■ TASK ITEM: Please show every line in the entries below that includes the word "Cmcm".
══ PROVIDED DATA
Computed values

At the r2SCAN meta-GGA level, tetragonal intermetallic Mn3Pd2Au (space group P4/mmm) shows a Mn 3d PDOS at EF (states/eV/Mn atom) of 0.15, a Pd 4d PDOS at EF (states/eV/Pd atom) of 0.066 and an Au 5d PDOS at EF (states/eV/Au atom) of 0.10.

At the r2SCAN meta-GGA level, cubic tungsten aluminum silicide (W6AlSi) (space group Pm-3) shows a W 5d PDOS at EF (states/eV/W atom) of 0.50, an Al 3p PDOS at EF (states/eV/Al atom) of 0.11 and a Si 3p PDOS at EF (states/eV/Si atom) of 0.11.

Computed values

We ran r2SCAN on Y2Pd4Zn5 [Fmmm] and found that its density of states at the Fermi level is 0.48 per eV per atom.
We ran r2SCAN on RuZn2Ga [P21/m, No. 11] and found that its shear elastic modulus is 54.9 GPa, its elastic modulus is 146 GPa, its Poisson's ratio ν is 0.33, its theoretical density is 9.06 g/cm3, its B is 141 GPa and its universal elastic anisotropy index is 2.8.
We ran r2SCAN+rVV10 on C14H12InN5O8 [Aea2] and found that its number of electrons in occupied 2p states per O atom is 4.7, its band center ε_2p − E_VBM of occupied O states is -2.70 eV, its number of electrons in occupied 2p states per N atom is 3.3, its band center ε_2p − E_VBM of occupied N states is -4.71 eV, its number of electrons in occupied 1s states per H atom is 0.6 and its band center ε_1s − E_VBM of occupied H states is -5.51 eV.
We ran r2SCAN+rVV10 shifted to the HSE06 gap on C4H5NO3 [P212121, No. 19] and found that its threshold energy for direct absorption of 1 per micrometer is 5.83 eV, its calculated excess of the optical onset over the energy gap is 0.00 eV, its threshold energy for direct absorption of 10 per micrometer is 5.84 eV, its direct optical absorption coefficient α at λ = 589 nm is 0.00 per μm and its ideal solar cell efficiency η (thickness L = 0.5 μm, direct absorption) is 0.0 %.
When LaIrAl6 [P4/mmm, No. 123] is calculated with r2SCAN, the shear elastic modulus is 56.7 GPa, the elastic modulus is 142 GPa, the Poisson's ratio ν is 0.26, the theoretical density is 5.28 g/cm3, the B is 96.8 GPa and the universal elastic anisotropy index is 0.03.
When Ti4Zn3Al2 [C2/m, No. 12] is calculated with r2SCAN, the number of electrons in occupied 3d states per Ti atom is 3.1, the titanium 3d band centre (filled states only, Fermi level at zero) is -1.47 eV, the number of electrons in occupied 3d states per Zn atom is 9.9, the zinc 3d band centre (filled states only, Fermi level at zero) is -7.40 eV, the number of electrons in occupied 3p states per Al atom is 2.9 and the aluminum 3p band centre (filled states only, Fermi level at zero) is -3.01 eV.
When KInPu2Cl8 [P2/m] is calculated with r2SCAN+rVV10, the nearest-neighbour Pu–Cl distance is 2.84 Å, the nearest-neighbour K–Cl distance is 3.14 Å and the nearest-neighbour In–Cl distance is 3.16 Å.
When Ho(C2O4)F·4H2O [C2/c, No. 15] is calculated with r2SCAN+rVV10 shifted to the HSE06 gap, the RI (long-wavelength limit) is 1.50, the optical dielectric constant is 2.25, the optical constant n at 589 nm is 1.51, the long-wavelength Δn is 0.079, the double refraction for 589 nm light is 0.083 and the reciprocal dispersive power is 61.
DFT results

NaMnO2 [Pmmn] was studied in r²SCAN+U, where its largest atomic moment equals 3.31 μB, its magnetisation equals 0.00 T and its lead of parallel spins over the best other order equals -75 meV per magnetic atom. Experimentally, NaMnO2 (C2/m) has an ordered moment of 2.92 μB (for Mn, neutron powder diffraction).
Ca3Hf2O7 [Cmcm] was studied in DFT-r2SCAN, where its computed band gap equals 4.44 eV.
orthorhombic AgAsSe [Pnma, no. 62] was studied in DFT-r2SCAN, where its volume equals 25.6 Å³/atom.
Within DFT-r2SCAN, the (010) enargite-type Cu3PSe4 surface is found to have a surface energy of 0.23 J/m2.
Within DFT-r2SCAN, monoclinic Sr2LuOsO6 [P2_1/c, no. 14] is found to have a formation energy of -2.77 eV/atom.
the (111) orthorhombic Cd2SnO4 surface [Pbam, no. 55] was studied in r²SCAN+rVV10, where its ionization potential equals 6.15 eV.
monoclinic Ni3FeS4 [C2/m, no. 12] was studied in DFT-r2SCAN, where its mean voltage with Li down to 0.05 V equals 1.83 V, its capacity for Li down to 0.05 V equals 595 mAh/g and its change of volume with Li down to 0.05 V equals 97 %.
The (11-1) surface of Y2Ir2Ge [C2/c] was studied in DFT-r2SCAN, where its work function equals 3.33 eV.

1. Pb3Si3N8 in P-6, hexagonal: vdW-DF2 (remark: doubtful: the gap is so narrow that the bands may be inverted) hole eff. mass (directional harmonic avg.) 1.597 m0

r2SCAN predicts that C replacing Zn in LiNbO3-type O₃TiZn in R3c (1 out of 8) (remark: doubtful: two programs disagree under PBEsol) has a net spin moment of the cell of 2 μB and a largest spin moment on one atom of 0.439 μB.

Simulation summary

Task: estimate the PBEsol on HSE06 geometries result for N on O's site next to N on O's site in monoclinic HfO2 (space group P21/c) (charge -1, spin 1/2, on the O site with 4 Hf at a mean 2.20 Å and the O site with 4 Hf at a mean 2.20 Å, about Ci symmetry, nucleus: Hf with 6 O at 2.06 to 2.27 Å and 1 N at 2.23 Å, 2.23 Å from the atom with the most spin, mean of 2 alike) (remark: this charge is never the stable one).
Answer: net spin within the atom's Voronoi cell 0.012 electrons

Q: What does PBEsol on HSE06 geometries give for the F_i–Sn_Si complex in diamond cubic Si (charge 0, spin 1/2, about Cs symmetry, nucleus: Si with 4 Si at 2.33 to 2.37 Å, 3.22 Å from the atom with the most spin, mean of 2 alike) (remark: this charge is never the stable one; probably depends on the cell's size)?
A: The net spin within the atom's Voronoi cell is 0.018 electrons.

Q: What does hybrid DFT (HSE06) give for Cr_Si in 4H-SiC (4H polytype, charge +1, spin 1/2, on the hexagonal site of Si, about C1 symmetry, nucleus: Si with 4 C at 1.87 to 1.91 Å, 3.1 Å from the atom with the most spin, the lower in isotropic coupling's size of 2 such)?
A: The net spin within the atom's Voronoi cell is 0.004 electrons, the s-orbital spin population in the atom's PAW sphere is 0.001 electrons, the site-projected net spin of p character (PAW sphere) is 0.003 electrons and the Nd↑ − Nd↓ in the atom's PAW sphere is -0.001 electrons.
════
══ PROVIDED DATA
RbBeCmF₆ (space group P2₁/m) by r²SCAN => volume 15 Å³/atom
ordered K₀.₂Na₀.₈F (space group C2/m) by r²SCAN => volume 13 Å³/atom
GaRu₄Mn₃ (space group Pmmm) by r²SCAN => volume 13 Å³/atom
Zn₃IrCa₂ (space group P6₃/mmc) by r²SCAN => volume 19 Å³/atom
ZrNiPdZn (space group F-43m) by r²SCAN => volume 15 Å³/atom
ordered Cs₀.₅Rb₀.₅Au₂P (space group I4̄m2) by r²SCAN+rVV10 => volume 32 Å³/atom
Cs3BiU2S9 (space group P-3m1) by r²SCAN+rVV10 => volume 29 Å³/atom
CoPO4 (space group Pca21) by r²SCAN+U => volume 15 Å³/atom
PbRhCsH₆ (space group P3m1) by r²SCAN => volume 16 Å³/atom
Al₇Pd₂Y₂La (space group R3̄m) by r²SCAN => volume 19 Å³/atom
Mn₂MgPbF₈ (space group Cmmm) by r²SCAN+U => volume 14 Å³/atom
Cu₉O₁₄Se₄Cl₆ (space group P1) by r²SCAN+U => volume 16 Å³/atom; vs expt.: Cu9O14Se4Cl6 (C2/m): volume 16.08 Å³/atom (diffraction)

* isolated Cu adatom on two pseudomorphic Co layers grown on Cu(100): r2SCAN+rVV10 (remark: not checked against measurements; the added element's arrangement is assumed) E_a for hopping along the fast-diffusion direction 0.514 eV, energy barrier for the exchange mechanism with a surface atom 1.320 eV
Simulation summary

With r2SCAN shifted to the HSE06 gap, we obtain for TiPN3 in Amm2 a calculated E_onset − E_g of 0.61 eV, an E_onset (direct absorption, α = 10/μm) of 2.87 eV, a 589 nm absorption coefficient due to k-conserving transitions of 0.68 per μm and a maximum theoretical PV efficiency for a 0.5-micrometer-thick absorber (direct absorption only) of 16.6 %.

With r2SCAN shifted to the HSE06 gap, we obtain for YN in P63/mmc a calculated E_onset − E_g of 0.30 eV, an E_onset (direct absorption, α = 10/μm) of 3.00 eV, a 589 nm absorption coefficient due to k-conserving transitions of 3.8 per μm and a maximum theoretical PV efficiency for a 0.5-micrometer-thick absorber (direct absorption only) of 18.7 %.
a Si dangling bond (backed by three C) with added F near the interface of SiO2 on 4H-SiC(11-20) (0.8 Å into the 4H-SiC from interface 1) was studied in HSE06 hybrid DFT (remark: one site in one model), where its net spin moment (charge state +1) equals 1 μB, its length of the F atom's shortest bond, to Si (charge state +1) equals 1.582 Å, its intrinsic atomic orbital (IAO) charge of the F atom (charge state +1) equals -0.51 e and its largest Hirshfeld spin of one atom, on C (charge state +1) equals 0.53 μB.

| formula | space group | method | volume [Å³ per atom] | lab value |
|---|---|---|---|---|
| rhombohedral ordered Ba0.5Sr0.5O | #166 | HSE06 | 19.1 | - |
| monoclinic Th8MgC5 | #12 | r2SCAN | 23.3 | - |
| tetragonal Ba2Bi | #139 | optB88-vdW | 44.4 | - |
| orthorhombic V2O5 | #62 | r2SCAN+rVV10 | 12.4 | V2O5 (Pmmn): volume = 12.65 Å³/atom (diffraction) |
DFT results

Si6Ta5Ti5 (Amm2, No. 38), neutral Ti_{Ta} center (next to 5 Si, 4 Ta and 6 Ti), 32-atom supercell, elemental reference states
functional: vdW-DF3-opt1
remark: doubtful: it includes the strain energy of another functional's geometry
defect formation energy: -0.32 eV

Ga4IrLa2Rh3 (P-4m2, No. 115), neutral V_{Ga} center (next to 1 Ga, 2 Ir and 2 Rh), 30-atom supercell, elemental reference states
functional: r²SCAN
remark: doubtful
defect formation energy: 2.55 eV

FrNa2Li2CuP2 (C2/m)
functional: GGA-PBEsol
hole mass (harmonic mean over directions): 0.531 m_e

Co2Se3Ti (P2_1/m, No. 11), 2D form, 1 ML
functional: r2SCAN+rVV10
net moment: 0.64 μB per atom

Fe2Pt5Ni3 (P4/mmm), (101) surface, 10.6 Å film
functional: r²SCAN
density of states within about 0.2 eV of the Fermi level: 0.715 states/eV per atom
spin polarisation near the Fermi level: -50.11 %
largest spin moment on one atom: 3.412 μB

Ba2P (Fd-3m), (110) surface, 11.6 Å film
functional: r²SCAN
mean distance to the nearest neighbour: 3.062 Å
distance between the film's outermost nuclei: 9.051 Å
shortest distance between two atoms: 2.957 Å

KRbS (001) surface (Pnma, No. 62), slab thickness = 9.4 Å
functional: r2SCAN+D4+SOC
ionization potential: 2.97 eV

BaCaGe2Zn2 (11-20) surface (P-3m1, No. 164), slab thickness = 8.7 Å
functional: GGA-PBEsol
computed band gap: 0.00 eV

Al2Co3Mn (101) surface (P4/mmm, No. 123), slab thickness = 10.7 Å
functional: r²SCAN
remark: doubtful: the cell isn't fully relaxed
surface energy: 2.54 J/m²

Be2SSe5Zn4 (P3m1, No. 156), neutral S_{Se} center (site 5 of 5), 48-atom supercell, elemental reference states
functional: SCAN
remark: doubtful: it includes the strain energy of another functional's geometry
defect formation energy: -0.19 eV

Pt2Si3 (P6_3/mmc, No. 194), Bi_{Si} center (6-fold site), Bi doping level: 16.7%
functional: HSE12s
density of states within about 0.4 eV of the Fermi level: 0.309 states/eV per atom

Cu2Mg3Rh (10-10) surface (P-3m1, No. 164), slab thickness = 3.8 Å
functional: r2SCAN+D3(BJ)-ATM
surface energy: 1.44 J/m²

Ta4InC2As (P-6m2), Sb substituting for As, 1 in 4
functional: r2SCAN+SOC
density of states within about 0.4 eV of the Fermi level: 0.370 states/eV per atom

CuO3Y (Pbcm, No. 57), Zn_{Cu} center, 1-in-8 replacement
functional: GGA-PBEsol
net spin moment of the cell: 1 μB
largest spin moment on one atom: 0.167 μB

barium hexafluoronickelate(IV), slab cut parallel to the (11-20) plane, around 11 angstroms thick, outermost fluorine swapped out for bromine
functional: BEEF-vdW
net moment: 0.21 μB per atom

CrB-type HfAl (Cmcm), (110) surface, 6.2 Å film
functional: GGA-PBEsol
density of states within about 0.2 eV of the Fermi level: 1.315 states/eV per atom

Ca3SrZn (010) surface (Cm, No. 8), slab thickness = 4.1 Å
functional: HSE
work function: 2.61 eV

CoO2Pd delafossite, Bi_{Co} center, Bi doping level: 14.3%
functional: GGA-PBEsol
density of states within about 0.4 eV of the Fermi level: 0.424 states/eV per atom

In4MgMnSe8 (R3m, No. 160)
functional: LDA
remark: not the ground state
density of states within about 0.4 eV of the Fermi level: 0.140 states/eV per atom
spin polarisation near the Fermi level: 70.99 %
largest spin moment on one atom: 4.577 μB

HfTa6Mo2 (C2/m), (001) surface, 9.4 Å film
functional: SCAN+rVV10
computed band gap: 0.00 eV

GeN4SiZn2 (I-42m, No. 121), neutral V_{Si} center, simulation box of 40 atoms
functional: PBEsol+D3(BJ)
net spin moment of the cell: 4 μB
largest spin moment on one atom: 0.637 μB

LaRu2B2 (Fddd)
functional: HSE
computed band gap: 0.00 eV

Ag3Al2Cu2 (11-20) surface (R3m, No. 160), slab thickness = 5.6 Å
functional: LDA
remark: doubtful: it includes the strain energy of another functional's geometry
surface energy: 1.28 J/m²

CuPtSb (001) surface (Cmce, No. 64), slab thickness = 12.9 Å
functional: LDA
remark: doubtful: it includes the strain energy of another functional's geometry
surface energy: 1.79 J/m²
════
══ PROVIDED DATA
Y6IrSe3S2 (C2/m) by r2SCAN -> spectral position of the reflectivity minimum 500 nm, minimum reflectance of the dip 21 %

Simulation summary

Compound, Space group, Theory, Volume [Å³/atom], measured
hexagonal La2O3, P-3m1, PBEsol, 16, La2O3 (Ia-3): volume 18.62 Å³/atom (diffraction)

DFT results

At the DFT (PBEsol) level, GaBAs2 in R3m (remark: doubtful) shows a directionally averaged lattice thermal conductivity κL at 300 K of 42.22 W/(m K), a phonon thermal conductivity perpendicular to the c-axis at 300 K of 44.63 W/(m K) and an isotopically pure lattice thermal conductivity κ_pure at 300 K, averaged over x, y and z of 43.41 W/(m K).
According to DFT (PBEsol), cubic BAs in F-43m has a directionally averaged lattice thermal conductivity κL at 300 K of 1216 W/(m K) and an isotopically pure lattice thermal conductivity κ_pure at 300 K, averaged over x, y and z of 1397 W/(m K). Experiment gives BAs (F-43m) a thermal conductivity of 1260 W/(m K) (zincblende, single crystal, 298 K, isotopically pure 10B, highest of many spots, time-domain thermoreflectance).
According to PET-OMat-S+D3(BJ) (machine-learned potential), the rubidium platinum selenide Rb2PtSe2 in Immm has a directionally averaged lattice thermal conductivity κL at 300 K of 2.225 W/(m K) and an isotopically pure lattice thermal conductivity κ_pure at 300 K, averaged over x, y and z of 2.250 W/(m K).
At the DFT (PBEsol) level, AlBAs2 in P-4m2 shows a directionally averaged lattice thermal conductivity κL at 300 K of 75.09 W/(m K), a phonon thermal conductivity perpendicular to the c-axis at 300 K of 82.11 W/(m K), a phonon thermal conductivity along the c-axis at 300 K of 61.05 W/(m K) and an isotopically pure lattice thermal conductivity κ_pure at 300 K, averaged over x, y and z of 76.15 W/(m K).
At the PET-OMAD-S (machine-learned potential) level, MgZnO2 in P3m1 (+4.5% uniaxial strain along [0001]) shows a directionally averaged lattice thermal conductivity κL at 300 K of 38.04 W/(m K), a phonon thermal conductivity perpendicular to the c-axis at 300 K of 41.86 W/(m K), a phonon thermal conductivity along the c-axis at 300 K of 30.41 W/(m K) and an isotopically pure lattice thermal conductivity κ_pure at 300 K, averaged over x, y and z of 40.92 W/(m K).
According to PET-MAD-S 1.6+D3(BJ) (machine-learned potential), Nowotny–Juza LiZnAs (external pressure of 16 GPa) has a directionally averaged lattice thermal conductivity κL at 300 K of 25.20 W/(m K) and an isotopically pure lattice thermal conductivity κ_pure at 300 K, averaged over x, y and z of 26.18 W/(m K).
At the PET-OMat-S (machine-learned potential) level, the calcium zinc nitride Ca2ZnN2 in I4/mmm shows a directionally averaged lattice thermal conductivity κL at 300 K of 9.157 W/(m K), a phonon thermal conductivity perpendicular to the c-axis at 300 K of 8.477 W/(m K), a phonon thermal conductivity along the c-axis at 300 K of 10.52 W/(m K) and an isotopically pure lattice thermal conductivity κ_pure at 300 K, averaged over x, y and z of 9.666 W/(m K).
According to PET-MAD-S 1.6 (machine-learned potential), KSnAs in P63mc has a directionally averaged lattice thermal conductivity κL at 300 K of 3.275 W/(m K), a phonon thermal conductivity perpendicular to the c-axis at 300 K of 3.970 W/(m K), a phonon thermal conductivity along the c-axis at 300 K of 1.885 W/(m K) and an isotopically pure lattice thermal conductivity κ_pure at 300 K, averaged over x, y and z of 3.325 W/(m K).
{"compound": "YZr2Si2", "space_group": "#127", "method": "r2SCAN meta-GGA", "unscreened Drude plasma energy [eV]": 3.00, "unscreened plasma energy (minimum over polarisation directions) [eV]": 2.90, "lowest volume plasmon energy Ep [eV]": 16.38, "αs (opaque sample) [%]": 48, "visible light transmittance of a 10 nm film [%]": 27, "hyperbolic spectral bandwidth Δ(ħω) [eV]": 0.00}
════
■ TASK SOLUTION:
Ca3Hf2O7 [Cmcm] was studied in DFT-r2SCAN, where its computed band gap equals 4.44 eV.
CrB-type HfAl (Cmcm), (110) surface, 6.2 Å film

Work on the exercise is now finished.